Cases involving illegal tax protests have been associated with the following violations:

....

b. Title 18 U.S.C.

(1) Section 2-Principles;

(2) Section 287-False, Fictitious or Fraudulent Claims;

(3) Section 371-Conspiracy to Commit Offense or Defraud the United States;

(4) Section 1001-Statement of Entries Generally; and

(5) Section 1503-Influencing or Injuring Officer, Juror or Witness Generally.

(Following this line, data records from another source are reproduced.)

- Sc2ZrCoCu2Al3 in Amm2, No. 38: DFT (r2SCAN) density of states within about 0.4 eV of the Fermi level 0.787 states/eV per atom
- MgFe3C in Pm-3m, No. 221, neutral vacancy on the magnesium sublattice, supercell size: 35 atoms, reference: pure elements: MS1 (remark: doubtful: it includes the strain energy of another functional's geometry) defect formation energy 2.2 eV
- LaSe2 in C2/m, neutral Cu interstitial, 24-atom cell, Se-rich: hybrid DFT (HSE06) (remark: doubtful: it includes the strain energy of another functional's geometry) defect formation energy 1.8 eV
- Fe4Pd4Ni5 in I4/m, No. 87: PET-OMat-S (machine-learned potential) elastic constant C44 99.65 GPa, Poisson's ratio (Hill average) 0.337, longitudinal speed of sound in a polycrystal 5.146 km/s, transverse speed of sound in a polycrystal 2.549 km/s, elastic Debye temperature 365.3 K
- InGaSb2 in R3m, No. 160, neutral indium-on-gallium antisite defect (site 1 of 2), cell size N_atoms = 32: HISS density of states within about 0.4 eV of the Fermi level 0.014 states/eV per atom
- In6N3PAs2 in P31m, No. 157: PET-OMAD-S (machine-learned potential) shear modulus (Hill average) 27.48 GPa, Young's modulus (Hill average) 73.82 GPa, elastic constant C11 115.2 GPa, elastic constant C12 56.02 GPa, elastic constant C13 53.19 GPa, elastic constant C33 157.0 GPa
- RhZn2Ga in P6_3/mmc, No. 194, (0001)-oriented surface, 7.9 Å slab: TM work function 4.3 eV
- Sr3CaIrO6 in R-3c, No. 167, fluorine incorporated on the oxygen sublattice, on 1 of 24 sublattice sites: vdW-DF-cx (remark: doubtful: it includes the strain energy of another functional's geometry) substitution energy -0.8 eV
- RhPtGe2 in Pmn2_1, No. 31, (100)-oriented surface, 9.1 Å slab: r2SCAN+rVV10 density of states within about 0.2 eV of the Fermi level 0.453 states/eV per atom
- Mg4Co in C2/c, No. 15, (001)-oriented surface, 7.8 Å slab: DFT (LDA) density of states within about 0.2 eV of the Fermi level 0.624 states/eV per atom, spin polarisation near the Fermi level -5.58 %, largest spin moment on one atom 0.774 μB
- InAl5 in P4/mmm, No. 123, germanium incorporated on the aluminum sublattice (site 1 of 3), on 1 of 20 sublattice sites: hybrid DFT (HSE06) density of states within about 0.4 eV of the Fermi level 0.371 states/eV per atom
- In2SnO5 in Cmcm, No. 63: DFT (LDA) (remark: doubtful: it includes the strain energy of another functional's geometry) energy of formation -1.9 eV/atom
- Zn2SiO4-V in Imma: hybrid DFT (HSE06) energy of formation -2.1 eV/atom; vs experiment: Zn2SiO4 (willemite, R-3): formation enthalpy = -1636.5 kJ/mol (298 K)
- Cu2Al3 in P-3m1: DFT (r2SCAN) density of states within about 0.4 eV of the Fermi level 0.232 states/eV per atom
- TaRu5Si4, (101)-cut slab, thickness t ≈ 9 Å (ordered-cell indices): hybrid DFT (HSE06) work function 4.5 eV
- CaY2Cu6 in P6/mmm, neutral Cu vacancy, 27-atom cell: DFT (r2SCAN) mean outward shift of the defect site's first shell of neighbours -0.033 Å, largest shift of a host atom 0.116 Å
- ScNiGa in Imma, No. 74: hybrid DFT (HSE06) computed band gap 0.0 eV
- Ca2Ru3O8 in C2/m, No. 12, (110)-oriented surface, 14.9 Å slab: DFT (PBEsol) (remark: doubtful) surface energy 1.0 J/m2
- La2OS2 in Cmc2_1, No. 36, (010)-oriented surface, 15.3 Å slab: DFT (r2SCAN) surface energy 0.9 J/m2
- Nb3Rh in Fm-3m, No. 225, neutral niobium-on-rhodium antisite defect, in the niobium-rich limit, using a cell of 32 atoms: optPBE-vdW (remark: doubtful: it includes the strain energy of another functional's geometry) defect formation energy -0.3 eV
- Ti4C2SSe in P-6m2, No. 187, (11-20)-oriented surface, 8.0 Å slab: DFT (LDA) density of states within about 0.2 eV of the Fermi level 0.577 states/eV per atom
- Y2Ni3IrGe4 in P-4m2, No. 115, neutral germanium-on-nickel antisite defect (4-fold site), supercell size: 30 atoms, reference: pure elements: hybrid DFT (HSE06) (remark: doubtful: it includes the strain energy of another functional's geometry) defect formation energy 1.4 eV
- Zr2Ta2Rh in I4/mmm, No. 139, (101)-oriented surface, 13.0 Å slab: DFT (r2SCAN) surface energy 2.3 J/m2
- yttrium disulfide in P2_1/c, No. 14, (001)-oriented surface, 7.7 Å slab: DFT (LDA) ionization energy 6.5 eV
- MgZr2Pt, (110)-cut slab, around 12 angstroms thick, outermost magnesium swapped out for indium: DFT (PBEsol) work function 4.0 eV
- Sr2Zn4Ga3Ge in C222, No. 21, neutral germanium-on-gallium antisite defect (4-fold site), supercell size: 30 atoms, reference: pure elements: PET-MAD-S 1.6 (machine-learned potential) defect formation energy 0.1 eV
- Rh3NiAl6 in P3m1: DFT (r2SCAN) energy of formation -0.8 eV/atom
- SrInP in Pnma, No. 62, (100)-oriented surface, 14.8 Å slab: hybrid DFT (HSE06) computed band gap 0.0 eV
- SrTl2SnCl6 in R3, No. 146, neutral vacancy on the thallium sublattice (site 2 of 2), supercell size: 30 atoms, reference: pure elements: hybrid DFT (HSE06) defect formation energy 2.1 eV
- TiV2Mn in Immm, (100) surface, 4.4 Å film: BEEF-vdW (remark: doubtful) density of states within about 0.2 eV of the Fermi level 1.145 states/eV per atom, spin polarisation near the Fermi level -6.69 %, largest spin moment on one atom 3.211 μB
- Hf2TiSe6 in P-31m, No. 162: r2SCAN+D3(BJ) energy of formation -1.5 eV/atom
- chalcopyrite-type ZGP, chromium incorporated on the zinc sublattice, on 1 of 8 sublattice sites: DFT (PBEsol) net spin moment of the cell 4 μB, largest spin moment on one atom 2.910 μB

c. The Chief CID will insure that special agents are cognizant of the elements of these offenses as they apply to cases involving illegal tax protestors.

2

26 U.S.C. § 7602 provides:

For the purpose of ascertaining the correctness of any return, making a return where none has been made, determining the liability of any person for any internal revenue tax or the liability at law or in equity of any transferee or fiduciary of any person in respect of any internal revenue tax, or collecting any such liability, the Secretary is authorized-

(1) To examine any books, papers, records, or other data which may be relevant or material to such inquiry;

(2) To summon the person liable for tax or required to perform the act, or any officer or employee of such person, or any person having possession, custody, or care of books of account containing entries relating to the business of the person liable for tax or required to perform the act, or any other person the Secretary may deem proper, to appear before the Secretary at a time and place named in the summons and to produce such books, papers, records, or other data, and to give such testimony, under oath, as may be relevant or material to such inquiry; and

(3) To take such testimony of the person concerned, under oath, as may be relevant or material to such inquiry.

3

26 U.S.C. § 6653(b) provides:

If any part of any underpayment (as defined in subsection (c)) of tax required to be shown on a return is due to fraud, there shall be added to the tax an amount equal to 50 percent of the underpayment. In the case of income taxes and gift taxes, this amount shall be in lieu of any amount determined under subsection (a). In the case of a joint return under section 6013, this subsection shall not apply with respect to the tax of a spouse unless some part of the underpayment is due to the fraud of such spouse.